First published July 1 2016
Equality seekers or moderate monopolists: Social structure affects the evolution of distributive norms
Kazuaki Kojima, Reiji Suzuki, and Takaya Arita
People in some societies tend to put a greater value on equality in distribution of resources even if they have to pay expensive court costs to achieve it, while people in some other societies tend to aim at a maximal share (the whole) but withdraw readily if any conflict occurs. Nash demand game (NDG) is a one-shot two-player game and has been widely used for modeling such bargaining situations in computational and game theoretic approaches. Each player simultaneously demands a portion of some good.

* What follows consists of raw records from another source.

2.658213, 18.652155], [2.870873, 0.262394, 6.177848], [2.869843, 0.261084, 14.422009], [0.078037, 3.098171, 6.172552], [0.07226, 3.113177, 14.422009], [0.011589, 3.318383, 22.436967], [1.34651, 1.583071, 24.343566], [1.285552, 1.622928, 32.531271], [1.284479, 1.623405, 40.66707], [4.230731, 1.316099, 25.046709], [4.193052, 1.284572, 33.134521], [4.191073, 1.288295, 41.269561], [4.056011, 1.240569, 0.463661], [1.611562, 4.515107, 24.392055], [1.621948, 4.530428, 32.531271], [1.618831, 4.530899, 40.671399], [4.486519, 4.253065, 25.07776], [4.529448, 4.192072, 33.134521], [4.523568, 4.195586, 41.270903], [4.610689, 4.05008, 0.493869], [0.438273, 0.090815, 26.730988], [0.412747, 0.085569, 34.866844], [0.405891, 0.091766, 43.005811], [2.48781, 2.969989, 26.726806], [2.494753, 2.993069, 34.866844], [2.489347, 2.98794, 43.00453], [1.303799, 1.616804, 29.080095], [1.285552, 1.622928, 37.202417], [1.278583, 1.633855, 45.346469], [4.214992, 1.304099, 28.465463], [4.193052, 1.284572, 36.599167], [4.184857, 1.29451, 44.735783], [1.618331, 4.525023, 29.066868], [1.621948, 4.530428, 37.202417], [1.620294, 4.536594, 45.331972], [4.523438, 4.211368, 28.459245], [4.529448, 4.192072, 36.599167], [4.518742, 4.195851, 44.721267], [5.312049, 5.565741, 22.68651], [5.404921, 5.73098, 30.798866], [5.402253, 5.729431, 38.934739], [5.357785, 5.677062, 47.052005], [3.324552, 2.828174, 30.799472], [3.320247, 2.821931, 38.934739], [3.335055, 2.814429, 47.089684], [0.003015, 0.029646, 24.716882], [0.0, 0.0, 32.832896], [-0.002736, 0.00212, 40.972088], [2.928206, 2.921375, 24.70056], [2.9075, 2.9075, 32.832896], [2.90529, 2.909021, 40.965857], [2.850726, 2.901059, -0.019271], [0.008827, 0.010149, 28.767088], [0.0, 0.0, 36.900792], [-0.012897, 0.012383, 45.050991], [2.91245, 2.912558, 28.762713], [2.9075, 2.9075, 36.900792], [2.900912, 2.919364, 45.028238], [2.957412, 5.6912, 26.738226], [2.939357, 5.672147, 34.866844], [2.932233, 5.678698, 42.998982], [5.78449, 2.799979, 26.722529], [5.783143, 2.764647, 34.866844], [5.777558, 2.768803, 42.999587], [2.866881, 0.183751, 22.695688], [2.878153, 0.141423, 30.798858], [2.875643, 0.142853, 38.934739], [2.870612, 0.173295, 47.036343], [0.034907, 3.050923, 30.796154], [0.031857, 3.050353, 38.934739], [0.015433, 3.10294, 47.043131]]}}, "run_times": ["r²SCAN relaxation of a strained layer in the DFT code, 4 runs (20 atoms): 52 to 75 s each on 16 vCPUs (Intel Xeon).", "r²SCAN bands and permittivity of a strained layer in the DFT code, 2 runs (20 atoms): 84 to 141 s each on 16 vCPUs (AMD EPYC, Intel Xeon).", "r²SCAN, HSE06, dielectric-dependent hybrid and spin–orbit levels of a strained layer in the DFT code, 2 runs (20 atoms): 158 to 187 s each on 16 vCPUs (AMD EPYC, Intel Xeon).", "r²SCAN relaxation of the superlattice (120 atoms): 573 s on 16 vCPUs (Intel Xeon)."]}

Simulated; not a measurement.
{"formula": "ZnInGaO4", "space_group": "R3m", "property": "point defect", "of": {"defect": "interstitial Ag"}, "method": {"name": "HSE06 supercell at one k-point, with the atoms relaxed from where r²SCAN left them after a search in PBEsol, and corrected for its size, with r²SCAN's changes of energy in a larger supercell of 175 atoms", "program": "VASP 6.6.1, with our DFT code for the band gap and the permittivities, and pydefect 0.10.1 for the correction", "known_error": "Twelve levels of V to Ni in five semiconductors, none an oxide or halide, lay 0.2 eV too near the valence band on average and up to 0.75; those tests had no larger supercell, no relaxation in the hybrid and no 4d or 5d guest. This method failed a later check on impurities of many sorts, though it would have passed without the cases in Ge. It missed 11 of 52 measured levels, and we allowed at most a fifth. With each missed one put at a band edge, it was off by 17% of the gap on average, and a guess of mid-gap by 24%. That leaves out 54 more, which it hadn't settled or hadn't been run for. Of the 33 in hosts other than Ge it missed 2, and was off by 9%, against that guess's 24%."}, "notes": ["Charges from +3 to −1 were calculated, in a supercell of 63 atoms whose images lie 9.9 Å apart. There, at one mean-value k-point, away from Γ, VASP relaxed 34 defect structures with PBEsol, and then, with r²SCAN, the best at each charge that the defect held. A relaxation stops, often at its first step in the second functional, once it is predicted to gain under 4 meV more in the first or 8 meV in the second, and that gain is counted. One that runs out of steps may have up to 50 meV left. The size correction (after Kumagai and Oba) uses a static permittivity of 9.4 to 13.0 by axis.", "Each charge's spin was chosen at a k-point that splits degenerate levels, and in PBEsol unless another came close there, so a higher one may be the true one. Only its likeliest places were calculated, so a lower one may have been missed. Only the nearest neighbours are listed, so longer bonds may be left out.", "The remaining notes are on the crystal's structure and ground state.", "The gap of an oxide of Zn, Cd, In or tetravalent Sn in r²SCAN is often half the real one."], "caution": "Some of these results are doubtful; see the notes after them.", "values": {"host_band_gap_eV": 3.03, "stable_charges": [3, 2, 1, 0], "transition_levels": [{"charges": "+3/+2", "above_valence_band_eV": 0.08, "below_conduction_band_eV": 2.95}, {"charges": "+2/+1", "above_valence_band_eV": 0.61, "below_conduction_band_eV": 2.42}, {"charges": "+1/0", "above_valence_band_eV": 3.0, "below_conduction_band_eV": 0.03, "kind": "shallow donor"}], "capture_of_a_carrier": {"charge_before": 2, "captures": "electron", "zero_phonon_line_eV": 2.42, "relaxation_energy_eV": 0.98, "mean_phonon_energy_meV": 59, "huang_rhys_factor": 16.6, "classical_barrier_to_nonradiative_capture_eV": 0.52, "emission_peak_if_radiative_eV": 1.44, "emission_width_at_300_K_eV": 0.63}}, "structure": {"cell": {"a": 3.311, "c": 25.764}, "sites": [["Zn", "3a", 0, 0, 0], ["In", "3a", 0, 0, 0.2157], ["Ga", "3a", 0, 0, 0.4316], ["O", "3a", 0, 0, 0.0977], ["O", "3a", 0, 0, 0.3553], ["O", "3a", 0, 0, 0.5074], ["O", "3a", 0, 0, 0.9235]], "relaxed_in": "r²SCAN", "starting_structure": "a calculated one from the Materials Project"}, "ground_state": {"method": "r²SCAN", "program": "our DFT code", "energy_above_hull_meV_per_atom": 22, "magnetic_order": "none"}, "notes_on_the_results": {"notes": ["VASP then relaxed the perfect cell and four of the defect's structures in HSE06, on the same lattice. The perfect cell's atoms moved by up to 0.02 Å, which gained 0.02 eV, and the defect's structures were given the same moves beforehand. The valence-band top is the perfect cell's highest level, moved by r²SCAN's step from its k-point to the true top. The gap of 3.03 eV is HSE06's by our DFT code on r²SCAN's structure, plus the 0.02 eV by which relaxing widened it at the cell's k-point.", "With r²SCAN, VASP also relaxed the states that are stable or nearly so in a larger supercell, of 175 atoms whose images lie 12.8 Å apart, and corrected them likewise. That changed their energies by −0.37 eV at +3, −0.18 eV at +2 and −0.11 eV at +1. HSE06 wasn't run in that cell, and its energies at those charges are given the same changes. A still larger cell might move a level by up to as much again, either way.", "As the Fermi level rises through the gap, the defect's charge goes from +3 to +2, then +1, then 0. (+3/+2) lies 0.08 eV above the valence-band top and 2.95 eV below the conduction-band bottom. (+2/+1) lies 0.61 eV above the valence-band top and 2.42 eV below the conduction-band bottom. (+1/0) is shallow: no deeper state of its electron was found, and a hydrogen-like model with a calculated band mass of 0.23 free-electron masses binds it by roughly 0.029 eV. No negative state was found to be stable in the gap.", "Counting from the valence-band top, the study from r²SCAN's energies, in HSE06's gap of 3.01 eV on r²SCAN's structure, has (+3/+2) at 0.41 eV; (+2/+1) at 0.90 eV; (+1/0) shallow, about 0.029 eV from the conduction-band bottom by a hydrogen-like model.", "At a charge of +1, it has 6 O at 2.23 to 2.52 Å and 3 Zn at 2.42 Å. At a charge of +2, with one unpaired electron and 70% of the atoms' spin on one Ag and two O, it has 6 O at 2.12 to 2.45 Å and 3 Zn at 2.42 Å. At a charge of +3, with two unpaired electrons, it has 6 O at 2.15 to 2.26 Å and 3 Zn at 2.43 Å.", "In HSE06 some of the charge is in a band at a charge of 0, so that state is left out.", "The defect's own relaxation in HSE06 gained 0.06 eV at +3, 0.04 eV at +2 and 0.02 eV at +1.", "At a charge of +2 the defect can capture an electron from the conduction-band bottom, which frees 2.42 eV. The atoms then move, by 2.7 amu^½ Å in mass-weighted distance, and give 0.98 eV to phonons, so the emission peaks at 1.44 eV. Of that relaxation, 0.30 eV is the correction for the cell's size, mostly for the ions' polarisation beyond it. The motion and its forces are only those within the cell. By the forces that set off that motion, the phonons' mean energy is 59 meV, and so the Huang–Rhys factor is 17. That makes the band 0.57 eV wide at half its height in the cold, and 0.63 eV at 300 K. The two states' parabolas cross 0.52 eV up, which is the classical barrier to capture without light. Any error in HSE06's gap passes into these energies. Stiff modes rule the phonons' mean energy, so the Huang–Rhys factor is a lower bound. This isn't the light of a transition within Ag's own d or f shells, which wasn't calculated. In our one test, HSE06 put the emission of C in GaN 0.6 eV too low.", "Where Ag has a partly filled d or f shell, its levels are less sure, since its starting structures and spins come from semilocal functionals, and a hybrid too can misplace such a shell. That near the valence-band top, and at so high a charge, (+3/+2) may not lie in the gap at all, given the error of the correction for the cell's size.", "These further numbers aren't settled. A state at a charge of 0 isn't counted, since some of the charge is in a band. If it is counted, then by HSE06's own states, at +3, +2, +1 and 0, (+1/0) lies 0.57 eV inside the conduction band. The energy of so spread an electron depends on the cell. At its one k-point, the perfect crystal's lowest empty level lies 0.98 eV above the conduction-band bottom, and the electron gains up to 0.18 eV by exchange with itself.", "A shallow level's depth isn't the hybrid's own, since the model takes its mass and permittivity from the study in r²SCAN. HSE06 often makes so wide a gap too narrow, by a few tenths of an eV or, in the widest, by over 2 eV, so levels may lie further from one edge or both than is given, and one just inside the true gap may be missed.", "The functionals r²SCAN, HSE06 and DD-RSH-CAM agree that this defect can turn positive (a donor level), and that it is stable at a charge of +3, +2, +1 and 0. A level counts here however deep it is, and needn't dope the crystal. Further charges may be stable in DD-RSH-CAM. Of the levels that can be compared, (+3/+2) differs most: r²SCAN, HSE06 and DD-RSH-CAM put it 14%, 3% and 21% of the way up their gaps, and differ by 18% of the gap. These results aren't independent: each hybrid starts from r²SCAN's structures and spins and tries no other charge, and r²SCAN takes HSE06's band edges.", "Across a series of dopants between the atoms in this crystal, r²SCAN, HSE06 and DD-RSH-CAM agree on the trend of the levels that all three give as values. Among 9 dopants, 10 pairs of those levels have the same charges and lie at least 5% of the gap apart in some functional, and all three put 10 of these pairs in the same order. That leaves out any level that one of them doesn't settle, on which they may agree less. On whether a dopant can turn positive, negative, both or neither anywhere in the gap, they agree for 8 of the 9 whose stable charges all three give."]}, "run_times": {"this_property": ["Our DFT code, r²SCAN single point (7 atoms, 121 k-points): 4 s on 4 vCPUs (AMD EPYC).", "Our DFT code, HSE06 single point with band energies (7 atoms, 121 k-points, bands at 3 k-points): 31 s on 16 vCPUs (AMD EPYC).", "Our DFT code, r²SCAN single point with band energies (7 atoms, 432 k-points, bands at 4 k-points): 5 s on 4 vCPUs (AMD EPYC).", "Our DFT code, r²SCAN DFPT Γ-point phonons, permittivity and Born charges with their ground state (7 atoms, 256 k-points, further k-points of its own for the field's response): 15 s on 16 vCPUs (AMD EPYC).", "pydefect, finite-size charge corrections, 44 runs: 2 to 4 s each on 4 vCPUs, summing to 2.2 min.", "Its runs, timed or not, include those on the perfect crystal, and the semilocal search for the defect's structures."]}}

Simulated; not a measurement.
{"formula": "TaMo2O6", "space_group": "P4_2nm", "property": "surface energy and band edges", "of": {"face": "(1 0 1)", "terminations": ["O, with MoO at 0.23 Å beneath it as cut", "O, with Ta at 0.17 Å beneath it as cut"]}, "method": {"name": "r²SCAN+U (U = 2.7 eV on Mo) on a slab", "program": "dft"}, "notes": ["Those differ slightly, which adds to the error of any difference between the runs, and can by itself fail a check.", "The cut breaks 8.0 Mo–O (2.01 to 2.08 Å) and 8.0 Ta–O (1.97 to 1.98 Å) bonds per nm², for the two new faces together.", "The slab's two sides differ, so its energy and stress are their means, and any pair of numbers is in the order of the terminations.", "In the slab, the orbitals that have a U started from the crystal's own filling. The free atoms were slightly shaken. The outer ions' other fillings weren't searched, and one may lie lower.", "The slab is bare and stoichiometric. A learned potential (PET-OMat) chose its cut and starting positions, from which r²SCAN+U relaxed it, with its middle held.", "The values leave out spin–orbit coupling.", "The remaining notes are on the crystal's structure and ground state.", "The gap in r²SCAN+U may be too narrow, but a U on Mo or W can also open a gap in a crystal that is really a metal.", "r²SCAN+U can choose the wrong magnetic order, or give one to a crystal that really has none.", "With a U, an order of the d orbitals can distort a crystal far more than it really does."], "caution": "Some of these results are doubtful; see the notes after them.", "values": {"mean_surface_energy_J_per_m2": null, "ionisation_energy_eV": null, "electron_affinity_eV": null}, "structure": {"cell": {"a": 4.763, "c": 9.396}, "sites": [["Ta", "2a", 0, 0, 0], ["Mo", "2a", 0, 0, 0.3331], ["Mo", "2a", 0, 0, 0.664], ["O", "4c", 0.1898, 0.1898, 0.1588], ["O", "4c", 0.2012, 0.2012, 0.8394], ["O", "4c", 0.2064, 0.2064, 0.4931]], "relaxed_in": "r²SCAN+U (U = 2.7 eV on Mo)", "starting_structure": "a calculated one from the Alexandria database", "slab": {"atoms": 54, "thickness_A": 12.7, "surface_cell": {"a": 4.76, "b": 10.53, "gamma": 90.0}}}, "ground_state": {"method": "r²SCAN+U", "program": "dft", "energy_above_hull_meV_per_atom": 16, "magnetic_order": "antiferromagnetic"}, "notes_on_the_results": {"notes": ["The slab, or the cell that it's set against, may not have kept the crystal's state of spins and orbitals. So its figures are unreliable, and none is given as a value.", "The remaining notes are on the crystal's structure and ground state.", "The crystal's relaxation began in space group P4_2/mnm with 18 atoms in the primitive cell, and didn't keep that symmetry.", "A U works against bonds between atoms of Mo or W, and favours moments in their place. In this crystal, atoms of Mo or W have moments, and their polyhedra share edges or faces. Not all such neighbours really bond. But if these do, their moments, their couplings and the gap may be false, and a form with shorter bonds may be more stable. An oxide may also seem much more stable than it is: of 36 with such moments, the U lowered the energy above the hull in 28, and by over 100 meV per atom in 11."], "on_the_method": {"known_error": "None applies, since it gives no value."}}, "run_times": {"this_property": ["The learned potential PET-OMat, first guess at the structure, which DFT may not use (18 atoms): 8 s on 4 vCPUs (Intel Xeon).", "The learned potential PET-OMat, screening and relaxations of candidate slabs, 4 runs: from 55 s (at most 96 atoms, 1 face) to 4.6 min (at most 96 atoms, 12 faces) on 16 vCPUs, summing to 9.2 min.", "r²SCAN+U relaxation in a fixed cell, 9 runs (spin-polarised): from 82 s (18 atoms, 144 k-points, 8 steps) to 18 min (90 atoms, 15 k-points, cell with vacuum, 13 steps) on 16 vCPUs (AMD EPYC), summing to 72 min.", "r²SCAN+U relaxation in a fixed cell (90 atoms, 32 k-points, spin-polarised, cell with vacuum, 8 steps): 13 min on 32 vCPUs (AMD EPYC).", "r²SCAN+U single point, 13 runs (spin-polarised): from 17 s (18 atoms, 150 k-points) to 14 min (90 atoms, 72 k-points, cell with vacuum) on 16 vCPUs (AMD EPYC), summing to 41 min.", "r²SCAN+U single point, 2 runs (90 atoms, 72 k-points, spin-polarised, cell with vacuum): 15 to 18 min each on 32 vCPUs (AMD EPYC).", "r²SCAN+U single point with band energies, 2 runs (90 atoms, bands at 22 k-points, spin-polarised, cell with vacuum): 6.5 min (18 k-points) and 19 min (72 k-points) on 16 vCPUs (AMD EPYC).", "r²SCAN+U single point with band energies, 2 runs (18 atoms, bands at 1 k-point, spin-polarised): 23 s (75 k-points) and 39 s (108 k-points) on 4 vCPUs (AMD EPYC).", "HSE06 single point with band energies (18 atoms, 75 k-points, bands at 4 k-points, spin-polarised): 2.5 min on 16 vCPUs (AMD EPYC).", "PBEsol+U single point, 2 runs (18 atoms, 18 k-points, spin-polarised): 8 to 14 s each on 4 vCPUs.", "PBEsol+U search for the lowest filling of the orbitals (18 atoms, 18 k-points, spin-polarised, light settings): 63 s on 4 vCPUs (Intel Xeon Platinum 8375C).", "HSE06 single point with band energies (18 atoms, 75 k-points, bands at 5 k-points, spin-polarised): 6.0 min on 16 vCPUs (AMD EPYC).", "HSE06 single point, unfinished (54 atoms, 8 k-points, spin-polarised, cell with vacuum): 20 h on 16 vCPUs (AMD EPYC).", "r²SCAN+U single point (90 atoms, 18 k-points, spin-polarised, cell with vacuum): 23 min on 16 vCPUs (AMD EPYC).", "HSE06 single point (54 atoms, 10 k-points, spin-polarised, cell with vacuum): 2.8 h on 16 vCPUs (AMD EPYC).", "Together these used 437 vCPU-hours.", "These runs were for 4 cuts of its faces together."]}}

If the total amount demanded by the players is less or equal than available good, each player obtains the claimed request. Otherwise, neither player gets anything. Whereas the studies using NDG can account for why people favor the equal distribution, it is too simple to deal with various distributive norms. We use the demand-intensity game (DIG) which adds a psychological factor to NDG while maintaining such simplicity that it can be analyzed by the concepts and tools of the game theory. The goal of this study is to clarify the origin and evolutionary dynamics of distributive norms using DIG. Previous studies have shown that population structures tend to promote cooperative behavior by means of cooperative clustering and assortative interactions. We perform the evolutionary simulation focusing on the effect of the population structures on the evolution of distributive norms. We show a surprising result that network structures significantly change the evolutionary scenario. A population distributed over a regular network tends to evolve a strong equality norm. However, as the random links increase in the network, the more we see the scenario in which monopolists occupy the population who ask for the whole but with a moderate intensity. This result might offer significant implications to us living in a world where an increasing number of people are connected to each other through social networking. We also find that network structures with some intermediate randomness create an interesting scenario in which several norms emerge in a cyclic manner.